How to Stay Gluten-Free & Still Be the Most Popular Person at the Potluck

 

This week, I’m excited to announce another Guest Blogger and friend of mine – Janelle Holden, President & Founder of The Gluten Free Life Coach. You can read more about her by scrolling to the bottom of this post – but be sure to read the article first, as Janelle shares some excellent advice on How to Be the Most Popular Person at the Potluck! 

Last month my mother’s best friend spoke the six words I dread hearing the most at a potluck.

“I made this special for you!”

With a deep smile she delivered into my hands a “special” bowl of creamed corn bread casserole that had been made without dairy. I looked at the pretty concoction and noted it contained at least three other ingredients that I do not eat: Corn, wheat flour, and sugar.

I looked up and smiled.

“Thank you!” I said. “That’s really kind of you.”

And it was. Clearly, she had made an effort on my behalf because I have food sensitivities. She wanted to make me feel included in the gathering.

But, there was no way in hell I was going to eat that corn bread casserole.  I would be sick for days if I ate even a small bite, and as much as I loved her, I wasn’t about to get sick to please her.

The tricky part was telling her that.

 

What Happened Next

At first I thought I could simply admire the dish from my place setting and not say a word. After all, I had given her thanks, hadn’t I? I didn’t really need to tell her that I wouldn’t be eating it.  Maybe she wouldn’t notice I wasn’t eating it.

That hope was dashed the minute she pulled up a chair to sit next to me, and watched delightedly as everyone else oohed and aahed over the corn bread casserole she had made for them.

Meanwhile, I filled my plate with the beef stew and salad that I had helped my mother make earlier and tried to forget that my special dish existed.

In fact, I almost got away with it. It wasn’t until she was about to leave for home and noticed that my bowl hadn’t been touched that she and my mother confronted me.

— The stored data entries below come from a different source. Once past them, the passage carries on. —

{"formula": "V₂GeO₆", "sg": "No. 12", "case": "(100) surface plane, 20.6 Å thick", "xc": "HSE06", "theoretical VBM–CBM gap [eV]": 0.0}
{"formula": "antiperovskite La₃InO", "case": "Va_La[0] center, 40-atom supercell, referenced to the pure elements", "xc": "PBEsol", "E_form [eV]": 1.8}
{"formula": "HfNbWC₃", "sg": "No. 156", "case": "(11-20) surface plane, 9.5 Å thick", "xc": "r²SCAN+D3(BJ)", "specific surface energy [J m⁻²]": 3.5}
{"formula": "NiAs-type palladium monotelluride", "xc": "LDA", "DOS within ~0.4 eV of E_F [states/eV per atom]": 0.510}
{"formula": "VCo₃", "sg": "No. 221", "case": "Pt_V center, 1 in every 8 substituted", "xc": "HSE06", "substitution energy [eV]": 2.9}
{"formula": "La₂FeSnO₆", "sg": "No. 148", "case": "Fe_La[0] center, supercell size: 40 atoms", "xc": "r²SCAN", "remark": "not the ground state", "avg. 1NN radial relaxation around the defect (+ outward, − inward) [angstrom]": -0.364, "greatest distance moved by any host atom [angstrom]": 0.385}
{"formula": "HfZrSn", "sg": "No. 129", "case": "Ge_Sn center, 1 in every 8 substituted", "xc": "r²SCAN", "substitution energy [eV]": -0.6}
{"formula": "Rh₇Co₂", "sg": "No. 162", "case": "(10-10) surface plane, 7.9 Å thick", "xc": "PBEsol", "remark": "not the ground state", "total magnetic moment per atom [μB/atom]": 0.5}
{"formula": "TaRuSi", "sg": "No. 62", "case": "(010) surface plane, 7.7 Å thick", "xc": "r²SCAN", "mean NN distance [angstrom]": 2.451, "slab thickness d between the centres of the outermost atoms [angstrom]": 5.912, "shortest interatomic contact [angstrom]": 2.343}
{"formula": "CaZnPH", "sg": "No. 186", "xc": "PET-OMAD-S (machine-learned potential)", "Voigt–Reuss–Hill shear modulus [GPa]": 51.50, "VRH Young's modulus [GPa]": 121.1, "single-crystal elastic constant C11 [GPa]": 145.1, "single-crystal elastic constant C12 [GPa]": 26.71, "single-crystal elastic constant C13 [GPa]": 29.68, "single-crystal elastic constant C33 [GPa]": 103.4}
{"formula": "LaGe₅", "sg": "No. 71", "xc": "r²SCAN", "cell parameter a [angstrom]": 3.986, "b lattice parameter [angstrom]": 6.330, "unit-cell parameter c [angstrom]": 10.07, "measured": "a = 4.029, b = 6.307, c = 9.978 Å (single crystal, single-crystal X-ray diffraction, on the paper's own axes)"}
{"formula": "Sr2Li2CuAgO4", "sg": "C2", "xc": "PBEsol", "enthalpy of mixing ΔH_mix from the P-4m2 end members SrLiCuO₂ and SrLiAgO₂ [meV/atom]": -13.90, "hole effective mass (harmonic mean over directions) [mₑ]": 1.083}
{"formula": "Ti8N4O", "sg": "P-4m2", "case": "neutral Ti vacancy (next to 3 N and 1 O), 26-atom cell", "xc": "PBEsol", "remark": "doubtful: the average over energy may be far from the value at the Fermi level itself, and can even change the other way", "DOS within ~0.4 eV of E_F [states/eV per atom]": 0.575}
{"formula": "AgSn2TeSe3", "sg": "R-3m", "case": "neutral N interstitial, 28-atom cell, from the pure elements", "xc": "optPBE-vdW", "remark": "doubtful: it includes the strain energy of another functional's geometry", "E_form [eV]": 1.5}
{"formula": "cinnabar cadmium telluride", "sg": "No. 152", "case": "Mg_Cd center, 1 in every 12 substituted", "xc": "HSE06", "theoretical largest spacing between adjacent energy levels near the Fermi level [eV]": 1.030, "theoretical E_gap (HOMO-LUMO) [eV]": 1.030, "measured": "undoped CdTe (zincblende, F-43m): band gap 1.43 eV (298 K)"}
{"formula": "Ca₅InGa₂", "sg": "No. 69", "case": "Caᵢ[0] center, supercell size: 32 atoms", "xc": "r²SCAN", "DOS within ~0.4 eV of E_F [states/eV per atom]": 0.646}
{"formula": "RuIr7", "sg": "Fm-3m", "case": "Pt substituting for Ir (next to 12 Ir), 1 in 28", "xc": "HSE06", "substitution energy [eV]": 0.2}
{"formula": "ZrTiTe₃", "sg": "No. 11", "xc": "r²SCAN", "volume [Å3/atom]": 27}
{"formula": "GaAlBAs3", "sg": "Imm2", "case": "(100) surface, 9.4 Å film", "xc": "r²SCAN+D3(BJ)", "specific surface energy [J m⁻²]": 0.9}
{"formula": "chalcopyrite-type CuPN₂", "case": "Cl_N center, 1 in every 16 substituted", "xc": "HSE06", "substitution energy [eV]": 5.1}
{"formula": "brookite (titania)", "case": "(010) surface plane, 4.6 Å thick", "xc": "BLYP", "remark": "doubtful: it includes the strain energy of another functional's geometry", "specific surface energy [J m⁻²]": 0.6, "measured": "TiO2 (brookite, Pbca): mean surface energy 1 J/m² (calorimetry)"}
{"formula": "CrRu2", "sg": "C2/m", "xc": "r²SCAN", "shortest interatomic contact [angstrom]": 2.544}
{"formula": "silver difluoride (AgF₂)", "sg": "No. 140", "xc": "r²SCAN+SOC", "theoretical minimum direct band gap [eV]": 0.149, "measured": "AgF2 (alpha-AgF2, Pbca): band gap 2.2 eV (ceramic, spectroscopic ellipsometry)"}
{"formula": "Cd₃Hg₃S₅Te", "sg": "No. 8", "case": "Va_S[0] center (site 1 of 3), 36-atom supercell, referenced to the pure elements", "xc": "SevenNet-l3i5 (machine-learned potential)", "E_form [eV]": 1.6}
{"formula": "Cd₄Zn₂S₃Te₃", "sg": "No. 156", "case": "In_Cd center (site 2 of 4), 1 in every 12 substituted", "xc": "PBEsol", "remark": "doubtful: the moment doesn't fit the electron count, so bands are partly filled on this k-mesh", "total spin magnetic moment of the cell [μB]": 0.778, "largest local magnetic moment (spin contribution) [μB]": 0.161}
{"formula": "Ti2V11", "sg": "R-3m", "case": "neutral V vacancy (16-fold site), 52-atom cell", "xc": "PBEsol", "DOS within ~0.4 eV of E_F [states/eV per atom]": 1.343}
{"formula": "Mg₂Fe₃P", "sg": "No. 166", "xc": "PET-OMat-S (machine-learned potential)", "remark": "not the ground state", "single-crystal elastic constant C44 [GPa]": 66.01, "Poisson's ratio (Hill)": 0.200}
{"formula": "3R-ScCuO₂", "case": "Cd_Cu center, 1 in every 7 substituted", "xc": "r²SCAN", "remark": "doubtful", "theoretical largest spacing between adjacent energy levels near the Fermi level [eV]": 1.238, "measured": "undoped ScCuO2 (3-layer polytype, R-3m): optical gap 3.88 eV (powder, UV-vis absorption spectra)"}
{"formula": "GaAlSe3", "sg": "Cmc21", "xc": "LDA", "hole effective mass (harmonic mean over directions) [mₑ]": 1.413}
{"formula": "LaCu2Sb2", "sg": "Cmme", "case": "Cd substituting for Sb (4-fold site), 1 in 12", "xc": "r²SCAN", "DOS within ~0.4 eV of E_F [states/eV per atom]": 0.246}
{"formula": "Pd₃ZnIn₂", "sg": "No. 123", "case": "(101) surface plane, 12.0 Å thick", "xc": "r²SCAN", "theoretical VBM–CBM gap [eV]": 0.0}
{"formula": "Rb₂PdSSe", "sg": "No. 44", "case": "(100) surface plane, 3.7 Å thick", "xc": "PBEsol", "ionisation energy [eV]": 3.6}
Crystal & Space group & Case & Theory & Remark & Result \\
\hline
CuCd6InO8 & P-42m, tetragonal & point defect Na_Cd (site 3 of 3), 1 in 12 & HSE & - & near-Fermi-level density of states (DOS, window half-width ≈ 0.4 eV) 0.044 states/eV per atom; spin polarization P close to the Fermi level -7.68 %; net μ_spin per cell 1.999 μB; highest spin moment of any atom 0.757 μB \\
RaCd2Sb2 & P-3m1, trigonal & point defect Ag_Cd, 1 in 12 & GGA-PBEsol & - & substitution energy 0.6 eV \\
Ti2NbMo3 & Amm2, orthorhombic & (010) surface plane, 8.7 Å film & GGA-PBEsol & - & near-Fermi-level density of states (DOS, window half-width ≈ 0.2 eV) 1.271 states/eV per atom \\
ordered Cd0.2Hg0.2Zn0.6Te & R3m, rhombohedral & (11-20) surface plane, 6.6 Å film & HSE & - & ionisation energy 5.7 eV \\
Pt3Cu4 & C2/m, monoclinic & (100) surface plane, 10.4 Å film & r²SCAN & - & mean distance to the closest neighbouring atom 2.554 angstrom; slab thickness between the outermost nuclei 9.462 angstrom; smallest interatomic separation 2.526 angstrom \\
Fr3FeF6 & Fm-3m, cubic & (110) surface plane, 6.8 Å film & sX-LDA & - & magnetic moment 0.5 Bohr magnetons per atom \\
Zr3Au2Al & I4_1/amd, tetragonal & neutral point defect Al_Au, 48-atom cell & HSE & - & calculated HOMO-LUMO energy gap ΔE_HL 0.000 eV \\
Ir2NiCu2Al5 & Amm2, orthorhombic & (010) surface plane, 8.3 Å film & HSE & - & work function Φ 4.8 eV \\
HfTaW2Si2 & Fmm2, orthorhombic & - & PET-MAD-S 1.6 (machine-learned potential) & - & formation energy from the elements -0.4 eV/atom \\
InSbTe3 & Pnma, orthorhombic & two-dimensional crystal, 3 layers & HISS & - & conduction band minimum below the vacuum level 4.4 eV \\
A15 W3Si & - & - & PET-OMat-S (machine-learned potential) & - & bulk modulus K 280 GPa \\
Mn6Co5Pt & Immm, orthorhombic & neutral point defect Vac_Co (site 2 of 3), 24-atom cell & GGA-PBEsol & - & near-Fermi-level density of states (DOS, window half-width ≈ 0.4 eV) 0.882 states/eV per atom; spin polarization P close to the Fermi level 68.07 %; net μ_spin per cell 47.37 μB; highest spin moment of any atom 3.030 μB \\
Ca2Pd3Al4Ge & P-4m2 & - & HSE & - & formation energy from the elements -0.8 eV/atom \\
ordered BiAsSe2Te0.75S0.25 & Pm, monoclinic & - & rev-vdW-DF2 & doubtful: the gap is so narrow that the bands may be inverted & CBM effective mass 0.13 m0 \\
ordered Cd0.8Zn0.2S0.2Te0.8 & Cm, monoclinic & - & r²SCAN & - & lattice parameter a 7.750 angstrom; unit cell dimension b 4.474 angstrom; lattice constant c 18.52 angstrom \\
In4Al3Sb7 & Cm & Ge substituting for Sb (site 5 of 7), 1 in 21 & r²SCAN & - & lattice parameter a 19.66 angstrom; unit cell dimension b 4.491 angstrom; lattice constant c 11.03 angstrom; mean dopant-site bond length (CN = 4) 2.613 angstrom; relative variation of the volume per atom -0.971 % \\
LaInOSe2 & P4/nmm & (101) surface, 7.8 Å film & BLYP & - & ionisation energy 3.7 eV \\
Hf5Fe4Pd & P4/mmm, tetragonal & - & PET-OMat-S (machine-learned potential) & - & V/N 16 Å^3/atom \\
WAlO4 & C2/m & B substituting for O (site 2 of 3), 1 in 24 & HSE & - & calculated largest E_g near the Fermi energy 1.550 eV; calculated HOMO-LUMO energy gap ΔE_HL 1.550 eV; net μ_spin per cell 1 μB; highest spin moment of any atom 0.497 μB \\
TiNiGe & Pnma, orthorhombic & (010) surface plane, 5.6 Å film & GGA-PBEsol & - & surface energy σ 2.5 J m⁻² \\
YIn7 & Fm-3m, cubic & point defect Cd_In (next to 10 In and 2 Y), 1 in 28 & LDA & doubtful: it includes the strain energy of another functional's geometry & substitution energy 0.1 eV \\
ordered In0.5Ga0.5P0.125Sb0.875 & Pm, monoclinic & point defect Pb_Ga (site 1 of 4), 1 in 8 & r²SCAN & - & lattice parameter a 6.299 angstrom; unit cell dimension b 4.463 angstrom; lattice constant c 17.89 angstrom; mean dopant-site bond length (CN = 4) 2.962 angstrom; relative variation of the volume per atom 2.657 % \\
Bi2S2Se & R-3m, rhombohedral & two-dimensional crystal, 1 layer & PBEsol+D3(BJ) & - & ionisation energy 6.2 eV \\
V4CrIr5 & P4/mmm & - & GGA-PBEsol & - & near-Fermi-level density of states (DOS, window half-width ≈ 0.2 eV) 1.046 states/eV per atom; shear modulus (VRH average) 141.9 GPa; polycrystalline Young's modulus (Hill) 369.1 GPa; single-crystal elastic constant C11 571.5 GPa; single-crystal elastic constant C12 109.6 GPa; single-crystal elastic constant C13 242.4 GPa \\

“Kay made this special for you!” my mom said, giving me a look that said, “Don’t be rude!”

“Why didn’t you eat it?”

I took a deep breath and remembered what I advise my clients do in this situation: Tell the truth.

 

Why Telling the Truth is the Least Stressful, and Most Popular Option

Telling the truth is not the easiest choice. The easy choice would have been to look at my mother’s best friend straight in the eyes and say something like, “You know, I was just so full from the stew that I couldn’t eat a bite of it. It looks delicious though!”

Would she have believed it? Who knows, but a few years ago this was exactly what I would have done to save her from feeling bad.

I now know that we can’t save anyone’s feelings but our own. Other people get to decide how they want to feel. Every time.  Hiding what’s really going on in our lives and our bodies only allows them to know the part of us we think they will really like. The part of us that always says yes and is agreeable and easy to be around. We can’t create a real connection or relationship by hiding our true selves.

So, I took a deep breath and said, “Kay, I really appreciate that you made this for me, but it looks like you made it with flour. Did you?”

She looked a little surprised and said yes, she had made it from a mix.

I nodded, “See, the thing is, if I ate this I would still get sick from the flour, and the corn, and probably from the sugar, so that’s why I didn’t eat it.”

Was it awkward? Yes.

Do I actually know how she felt about what I said? No.

But here’s the thing, I felt better for telling the truth, even if I was afraid of how she would react.

Many of my clients avoid social gatherings with food altogether to keep from having to say no, but getting comfortable with saying no and letting people feel how they want to feel when you say no can truly change your life and help you create real relationships that make you truly popular. It’s a gift not worth giving up.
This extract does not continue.